I struggled with this my senior year to the point where I got so depressed and lost that I finally had to give up control over my life and lay it all down at his feet. The only thing I knew about myself and that I was confident in, was that I loved to dance. It had become my identity. I’d introduce myself and my number one attribute I’d use was I am a dancer. What I had to discover and what I am still struggling with is who I am without dance. Every evening I was in the dance studio. I dedicated all of my thoughts and energy toward dance. There was just one problem, I was facing the end of my dance career with no direction to go. I thought I knew I was too fat and not good enough to pursue dance professionally, not to mention my personal faith contradicts working on the Sabbath which is every show day ever for every company. So I knew a professional career was not an option. Not to mention I got rejected out of the dance program of my school of choice because I was “ too advanced for their program”
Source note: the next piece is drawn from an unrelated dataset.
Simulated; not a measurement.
{"formula": "InSeBr", "space_group": "C2/m", "property": "one free layer's structure and bands, and the energy to peel it off the crystal", "method": {"name": "r²SCAN+rVV10, with HSE06 for the gap that is marked so", "program": "dft", "known_error": "In our tests its exfoliation energies lay within the wide scatter of measurements for three crystals and 35% under the one measurement for a fourth, the gaps of 11 monolayers were on average a fifth narrower than tunnelling spectra give on a substrate (which itself narrows them), and the ionisation energies of three dichalcogenides were within 0.15 eV of the usual values on a substrate, so that with the narrow gaps their affinities came out 0.4 to 0.6 eV too large, while wide-gap BN's ionisation energy was 1.5 eV too small. Those tests were all without HSE06."}, "notes": ["Here k is in the reciprocal vectors of the layer's cell.", "The layer's values leave out spin–orbit coupling.", "The shortest contact between the crystal's layers is Se–Se.", "The layer was relaxed with about 14 Å of vacuum between its images, keeping its symmetry, and wasn't tested for distortions or unstable vibrations. Its cell is converged to about 0.3% by its stress, with any steps made between relaxations in fixed cells.", "The space group and the ground state are the bulk crystal's, as are the sizes of the errors in the later notes, though their warnings about the method hold for the layer too.", "The remaining notes are on the crystal's structure and ground state.", "The gap in r²SCAN+rVV10 is typically 20 to 30% too narrow, by our tests."], "caution": "Some of these results are doubtful; see the notes after them.", "values": {"exfoliation_energy_meV_per_Å2": 12.6, "exfoliation_energy_meV_per_atom": 63, "layer_band_gap_eV": 2.65, "layer_gap_is_direct": null, "layer_least_direct_gap_eV": 2.68, "layer_least_direct_gap_at": "Γ", "layer_band_gap_hse06_eV": 3.21, "layer_ionisation_energy_eV": 6.82, "layer_electron_affinity_eV": 4.17, "layer_magnetic_order": "none", "layer_thickness_between_outermost_nuclei_Å": 3.57, "layer_strain_when_freed_percent": {"least": -0.6, "greatest": -0.1}, "layer_spacing_in_the_crystal_Å": 6.23, "shortest_contact_between_layers_Å": 3.79}, "structure": {"free_layer": {"layer_group_in_its_standard_setting": "c2/m11", "cell": {"a": 4.133, "b": 7.441, "gamma": 106.12}, "columns": ["element", "x", "y", "height_Å"], "atoms": [["In", 0.1445, 0.289, -0.148], ["In", 0.8555, 0.711, 0.148], ["Se", 0.701, 0.402, -1.506], ["Se", 0.299, 0.598, 1.506], ["Br", 0.9731, 0.9463, -1.786], ["Br", 0.0269, 0.0537, 1.786]], "relaxed_in": "r²SCAN+rVV10"}, "bulk_crystal": {"cell": {"a": 14.389, "b": 4.136, "c": 7.283, "beta": 121.26}, "sites": [["In", "4i", 0.141, 0, 0.4826], ["Se", "4i", 0.3638, 0, 0.739], ["Br", "4i", 0.1031, 0, 0.7888]], "relaxed_in": "r²SCAN+rVV10", "starting_structure": "a calculated one from the Open Quantum Materials Database"}}, "ground_state": {"method": "r²SCAN+rVV10", "program": "dft", "energy_above_hull_meV_per_atom": 46, "magnetic_order": "none"}, "notes_on_the_results": {"notes": ["The layer's gap comes out indirect, with its valence top at a point near k = (0.12, −0.06) and its conduction bottom at Γ, but by under 0.1 eV, too little for the method to settle.", "In HSE06, by the DFT code, at the same positions and without spin–orbit coupling, the layer's gap is 3.21 eV, direct or nearly so. The crystal's gap in HSE06 is 2.26 eV.", "The remaining notes are on the crystal's structure and ground state.", "The crystal lies 46 meV per atom above another structure of this formula, one built by analogy with a form of InTeBr, in space group P2_1/c."]}, "run_times": {"this_property": ["r²SCAN+rVV10 single point, 10 runs (6 atoms): from 10 s to 15 s (both of those: 90 k-points) on 4 vCPUs (Intel Xeon), summing to 2.1 min.", "r²SCAN+rVV10 relaxation in a fixed cell, 4 runs (6 atoms, 18 k-points, cell with vacuum, 6 steps): 22 to 27 s each on 4 vCPUs (Intel Xeon), summing to 95 s.", "r²SCAN+rVV10 single point with band energies (6 atoms, 18 k-points, bands at 50 k-points, cell with vacuum): 17 s on 16 vCPUs (Intel Xeon).", "r²SCAN+rVV10 single point with band energies (6 atoms, 18 k-points, bands at 37 k-points, cell with vacuum): 24 s on 4 vCPUs (Intel Xeon).", "HSE06 single point with band energies, 2 runs (6 atoms): 10 s (48 k-points, bands at 3 k-points) and 17 s (20 k-points, bands at 2 k-points) on 16 vCPUs (Intel Xeon).", "Together these used 28 vCPU-minutes."]}}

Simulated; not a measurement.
{"formula": "Sc5As4Te", "space_group": "Immm", "property": "relaxed structure and formation energy", "method": {"name": "r²SCAN", "program": "dft", "known_error": "On compounds other than oxides and halides in our tests, it missed measured formation enthalpies by 0.06 eV per atom and volumes by 1.6% on average. Its competing phases and elements may have used any of our builds. Put on one zero, their energies agreed within 0.13 meV per atom in nine of ten, but about one magnetic run in fifty ended in another state."}, "notes": ["A learned potential took the relaxation's first steps, and DFT finished it. No distortion of lower symmetry was looked for, except any that an order of spins or orbitals brings, so the crystal may be unstable against one.", "The values with spin–orbit coupling rest on a further run, with no atom moved. All the others leave it out.", "The hull is built from a list of measured and predicted phases of these elements, in the same method. Most of those were relaxed by a learned potential and then loosely by DFT, which in a few left the potential's cell as it was.", "In our tests the cohesive energies of 22 transition metals missed by 0.4 eV per atom on average, and a compound carries its elements' errors in proportion.", "The states at the Fermi level are averaged over about 0.1 eV.", "A label such as Sc1 counts that element's sites, in the structure's order.", "The formation energy is relative to hcp Sc (ferromagnetic in r²SCAN, unlike the real metal; the moments lower that metal by about 40 meV per Sc atom), black As (not its usual form) and trigonal Te.", "Our list of phases has no other structure of this formula, so none was compared."], "values": {"formation_energy_eV_per_atom": -1.552, "energy_above_hull_meV_per_atom": 31, "cohesive_energy_eV_per_atom": 4.94, "band_gap_eV": 0.0, "states_at_fermi_level_per_eV_per_atom": 0.21, "unenhanced_sommerfeld_coefficient_mJ_per_K2_per_mol_of_atoms": 0.5, "density_g_per_cm3": 5.04, "volume_Å3_per_atom": 21.47, "magnetic_order": "none", "formation_energy_with_spin_orbit_eV_per_atom": -1.551, "band_gap_with_spin_orbit_eV": 0.0, "states_at_fermi_level_with_spin_orbit_per_eV_per_atom": 0.21, "dimensions_of_bonding": 3, "is_polar": false, "nearest_neighbours_Å": {"Sc–As": 2.65, "Sc–Te": 2.79}, "neighbours": {"Sc1": "4 As at 2.77 Å and 2 Te at 2.79 Å [ScAs₄Te₂ octahedron]", "Sc2": "6 As (4 at 2.75 and 2 at 2.79 Å) [ScAs₆ octahedron]", "Sc3": "4 As (2 at 2.65 and 2 at 2.80 Å) and 2 Te at 2.96 Å [ScAs₄Te₂ octahedron, angles 83 to 95°]", "As1": "6 Sc (2 at 2.75, 2 at 2.77 and 2 at 2.80 Å)", "As2": "6 Sc (2 at 2.65, 2 at 2.75 and 2 at 2.79 Å)", "Te": "6 Sc (2 at 2.79 and 4 at 2.96 Å)"}, "shortest_distances_of_other_pairs_Å": {"Sc–Sc": 3.72}, "lowest_mixture_of_other_formulas": [{"formula": "Sc3As2Te", "space_group": "P6_3/mmc", "share_of_atoms": 0.6, "formation_energy_eV_per_atom": -1.576, "structure_is_by_analogy": true}, {"formula": "ScAs", "space_group": "Fm-3m", "share_of_atoms": 0.4, "formation_energy_eV_per_atom": -1.593, "structure_is_from": "the Materials Project"}], "energy_above_that_mixture_meV_per_atom": 31}, "structure": {"cell": {"a": 3.915, "b": 5.574, "c": 19.673}, "sites": [["Sc", "2a", 0, 0, 0], ["Sc", "4i", 0, 0, 0.1982], ["Sc", "4i", 0, 0, 0.3873], ["As", "4j", 0.5, 0, 0.0997], ["As", "4j", 0.5, 0, 0.2963], ["Te", "2d", 0.5, 0, 0.5]], "relaxed_in": "r²SCAN", "before_relaxation": {"source": "a calculated one from the Alexandria database", "space_group": "Immm", "cell": {"a": 3.923, "b": 5.585, "c": 19.716}, "sites": [["Sc", "2a", 0, 0, 0], ["Sc", "4i", 0, 0, 0.1979], ["Sc", "4i", 0, 0, 0.3873], ["As", "4j", 0.5, 0, 0.0995], ["As", "4j", 0.5, 0, 0.296], ["Te", "2d", 0.5, 0, 0.5]]}}, "notes_on_the_results": {"notes": ["Through their 4 As and 2 Te, Sc1 and Sc3 each share edges with 12 Sc, and corners with 6 Sc (Sc–As/Te–Sc 169 to 180°). Through its 6 As, Sc2 shares edges with 12 Sc, and corners with 6 Sc (Sc–As–Sc 176 to 180°).", "The relaxed crystal is itself among the listed phases, one from Alexandria.", "No lower state came from starting with parallel spins."]}, "run_times": {"relaxation_and_ground_state": ["The learned potential PET-MAD, first guess at the structure, which DFT may not use (10 atoms): 13 s on 4 vCPUs (Intel Xeon).", "r²SCAN single point, 5 runs (10 atoms): from 6 s (40 k-points, spin-polarised) to 31 s (400 k-points) on 4 vCPUs, summing to 69 s.", "r²SCAN relaxation (10 atoms, 240 k-points, 4 steps): 19 s on 4 vCPUs (Intel Xeon 6975P-C).", "r²SCAN single point with band energies (10 atoms, 240 k-points, bands at 176 k-points): 27 s on 4 vCPUs (AMD EPYC).", "r²SCAN single point with density of states (10 atoms, 144 k-points, 1,152-point k-mesh for the density of states): 33 s on 4 vCPUs (Intel Xeon Platinum 8259CL).", "r²SCAN+SOC single point with density of states (10 atoms, 144 k-points, 1,152-point k-mesh for the density of states): 4 s on one H100 GPU.", "Together these used 11 vCPU-minutes and 4 s of an H100."]}}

I also thought I wasn’t good enough to be a teacher. I didn’t have the guts to tell kids corrections and I certainly didn’t know the first thing about choreographing. I certainly knew I couldn’t just keep taking dance classes forever. I had to come up with some kind of career. The only other thing I knew about myself was that I am really good at reading, I loved to read. I also knew that I loved kids, of all ages. So what does reading and kids have in common? School! I thought becoming a school teacher for elementary school would be the course to take. But what I didn’t realize is that as much as I loved those two things, combining them and making it a career was a sure fire way to make me hate them.
After a full year of college I finally came to the conclusion that this was not the right course for me. But what in the world was?! I liked to sketch floor plans of houses, maybe I could be a drafter, but that takes math and I hate math. After a long time of prayer and some counseling, I came to the conclusion that I would just stick to dance and figure out the rest later. Little did I know what God had in store for me because I ended up with a job that I never would have dreamed of but that is perfect for me.
A lot of high school athletes have the same struggles, our passions become our identity. But who are we really without that? Who are you?
I can tell you who you are. Not to me, not to your parents, not to your friends, not to your teachers, but I can tell you who you are to God. Once you discover who you are, then we can begin to unwrap why you are here.